When we called Jen Yee, a pastry chef at Lafayette Grand Café and Bakery in New York City, she was cleaning bits of dough from her kitchen equipment. So we let her do that. Then we talked about said dough. “You could make a basic scone or a biscuit dough and then turn it into whatever you want.” Amen, Jen. Amen. Here are some of her ideas:

Savory Onion Tart
Roll the dough into an 8-inch square, no more than 1/2-inch thick. Poke holes all over it with a fork and then bake for 15 minutes in a 400-degree oven. Remove, top with goat cheese and caramelized onions, brushing the edges of the tart with melted butter. Put it back into the oven for 5 minutes, or until the cheese browns (you could also do this under the broiler). Finish off the savory tart with fresh thyme.

Fruit Cobbler
Use dough as a topping for stewed fruits. Take any seasonal fruit—pears and quince are good right now—and bake them with a little vanilla sugar and butter in a 350-degree oven until they soften, about 20 minutes. Then top with 1/2-inch thick pieces of scone dough. (You can cut the dough into shapes and allow the fruit to peek through.) I like to brush the scones with cream and sprinkle then with Turbinado sugar, then bake the whole thing at around 400 degrees for 20 more minutes.

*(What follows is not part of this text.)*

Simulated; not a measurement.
{"formula": "K4La3BiO8", "space_group": "R-3m", "property": "relaxed structure and formation energy", "method": {"name": "r²SCAN", "program": "dft", "known_error": "On oxides and halides in our tests, it missed measured formation enthalpies by 0.07 eV per atom and volumes by 1% on average. Its competing phases and elements may have used any of our builds. Put on one zero, their energies agreed within 0.13 meV per atom in nine of ten, but about one magnetic run in fifty ended in another state."}, "notes": ["A learned potential took the relaxation's first steps, and DFT finished it. No distortion of lower symmetry was looked for, except any that an order of spins or orbitals brings, so the crystal may be unstable against one.", "The values with spin–orbit coupling rest on a further run, with no atom moved. All the others leave it out. In our tests on four compounds of Pb, formation energies lay 0.12 eV per atom below measured enthalpies on average without the coupling, and 0.03 below with it.", "The hull is built from a list of measured and predicted phases of these elements, in the same method. Most of those were relaxed by a learned potential and then loosely by DFT, which in a few left the potential's cell as it was.", "Without spin–orbit coupling, which lowers free atoms of Tl, Pb, Bi and Po, the cohesive energy is too high.", "A label such as K1 counts that element's sites, in the structure's order.", "The formation energy is relative to bcc K, double hcp La, rhombohedral Bi and O₂ molecules.", "Our list of phases has no other structure of this formula, so none was compared.", "With spin–orbit coupling a gap in r²SCAN is usually too narrow, so it needn't be nearer the real one than the gap without."], "caution": "Some of these results are doubtful; see the notes after them.", "values": {"formation_energy_eV_per_atom": -2.505, "energy_above_hull_meV_per_atom": 28, "cohesive_energy_eV_per_atom": 5.02, "band_gap_eV": 3.62, "density_g_per_cm3": 5.17, "volume_Å3_per_atom": 18.26, "magnetic_order": "none", "formation_energy_with_spin_orbit_eV_per_atom": -2.476, "band_gap_with_spin_orbit_eV": 3.18, "dimensions_of_bonding": 3, "is_polar": false, "nearest_neighbours_Å": {"La–O": 2.44, "Bi–O": 2.45, "K–O": 2.84}, "neighbours": {"K1": "6 O at 2.84 Å [KO₆ octahedron, angles 81 to 99°]", "K2": "6 O (4 at 2.84 and 2 at 2.86 Å) [KO₆ octahedron, angles 80 to 100°]", "La": "6 O (2 at 2.44 and 4 at 2.46 Å) [LaO₆ octahedron, angles 83 to 97°]", "Bi": "6 O at 2.45 Å [BiO₆ octahedron, angles 83 to 97°]", "O1": "3 La at 2.44 Å and 3 K at 2.86 Å", "O2": "1 Bi at 2.45 Å, 2 La at 2.46 Å and 3 K at 2.84 Å"}, "shortest_distances_of_other_pairs_Å": {"K–K": 3.68, "La–La": 3.68, "La–Bi": 3.68, "K–La": 3.77, "K–Bi": 3.77}, "lowest_mixture_of_other_formulas": [{"formula": "K3BiO3", "space_group": "I-43m", "share_of_atoms": 0.438, "formation_energy_eV_per_atom": -1.521, "structure_is_from": "the Materials Project"}, {"formula": "La2O3", "space_group": "P-3m1", "share_of_atoms": 0.312, "formation_energy_eV_per_atom": -3.683, "structure_is_from": "the Materials Project"}, {"formula": "KLaO2", "space_group": "R-3m", "share_of_atoms": 0.25, "formation_energy_eV_per_atom": -2.865, "structure_is_from": "the Materials Project"}], "energy_above_that_mixture_meV_per_atom": 28}, "structure": {"cell": {"a": 7.361, "c": 18.676}, "sites": [["K", "3a", 0, 0, 0], ["K", "9e", 0.5, 0, 0], ["La", "9d", 0.5, 0, 0.5], ["Bi", "3b", 0, 0, 0.5], ["O", "6c", 0, 0, 0.2308], ["O", "18h", 0.1671, 0.8329, 0.1009]], "relaxed_in": "r²SCAN", "before_relaxation": {"source": "a calculated one from the Alexandria database", "space_group": "R-3m", "cell": {"a": 7.397, "c": 18.912}, "sites": [["K", "3a", 0, 0, 0], ["K", "9e", 0.5, 0, 0], ["La", "9d", 0.5, 0, 0.5], ["Bi", "3b", 0, 0, 0.5], ["O", "6c", 0, 0, 0.2298], ["O", "18h", 0.1664, 0.8336, 0.1014]]}}, "notes_on_the_results": {"notes": ["Through its 6 O, La shares edges with 4 La and 2 Bi. Through its 6 O, Bi shares edges with 6 La. That count leaves out K.", "No moments survive from a start with parallel spins.", "Whether the band gap is direct is left open, since the calculated cell is nearly 4 copies of a smaller one, whose bands it folds together.", "Without spin–orbit coupling, a wide gap in r²SCAN of an oxide of Bi is typically within about 10% of the measured edge of absorption."]}, "run_times": {"relaxation_and_ground_state": ["The learned potential PET-MAD, first guess at the structure, which DFT may not use (16 atoms): 12 s on 4 vCPUs (Intel Xeon).", "r²SCAN single point, 3 runs (16 atoms): from 10 s (3×3×3 k-mesh) to 22 s (3×3×3 k-mesh, spin-polarised) on 4 vCPUs (Intel Xeon), summing to 44 s.", "r²SCAN relaxation (16 atoms, 3×3×3 k-mesh, 5 steps): 20 s on 4 vCPUs (Intel Xeon).", "r²SCAN single point with band energies, 2 runs (16 atoms, 3×3×3 k-mesh): 15 s (bands at 19 k-points) and 28 s (bands at 34 k-points) on 4 vCPUs (Intel Xeon).", "r²SCAN+SOC single point with band energies, 2 runs (16 atoms, 3×3×3 k-mesh): 10 s (bands at 9 k-points) and 17 s (with a search for the band edges over many further k-points) on 16 vCPUs (Intel Xeon).", "Together these used 15 vCPU-minutes."]}}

There are also a lot of great store-bought sweet condiments out there, so instead of doing vanilla sugar and butter, you could toss peeled, quartered pears in [storebought] caramel sauce, bake them for 20 minutes, and then put the scone dough on top and bake for another 20 minutes.

This goes for savory stewed things; you could make a topping for chicken pot pie or lamb stew this way.

Ice Cream Sandwich
Roll the dough 1/2-inch thick and cut into rounds. Brush with milk and sprinkle with Turbinado sugar, then bake them off in a 400-degree oven for 20 minutes. Let cool, slice in half crosswise, then sandwich some ice cream in between the two disks.

Egg Sandwich
You could do the same thing for an egg sandwich: just skip the sugar and instead of the ice cream, insert a fried egg and some sautéed spinach or cheddar cheese or bacon, or….

Any Sandwich
Oh, heck, just slice the scone in half crosswise and throw whatever you want in there.

Monkey Bread
Cut the scone dough into small pieces and dip each piece in melted butter and cinnamon-sugar. Place each piece side-by-side in a glass baking dish that has “sticky bun-type goo" on the bottom. Bake for 20 minutes, flip it over onto your cutting board, and you have morning sticky buns, basically.

Crackers
Roll the dough into a rectangle shape and bake it at 400 degrees until it’s cooked through. Let cool. Slice into 1/4-inch-thick slices, brush each with olive oil and sprinkle with salt, then put them back into the oven at 300 degrees until they dry out. Let cool on a rack and use them as crackers or crostini.


Jen Yee’s Basic Scones

8 cups flour
2 tsp. kosher salt
4 tsp. baking soda
4 tsp. cream of tartar
2 sticks unsalted butter, cold, cut into 1” cubes
2 1/2 cups cold milk

Combine the flour, salt, soda, and cream of tartar in a large bowl. Add the cold butter, and by hand, pinch and rub the butter into the flour until you have thin flakes of butter throughout the dry mixture. Make a well in the center, and add milk. Starting from the center out, bring the dry into the wet and mix and fold the mass until a rough dough is formed. At this point, you can divide the dough into four equal portions and shape into disks or squares. Wrap each parcel (that you won’t be using right away) twice in plastic wrap, and freeze for up to a month.

The night before you’d like to use your frozen scone dough, move it to the fridge to defrost. Remove it from the fridge about 30 minutes before rolling out.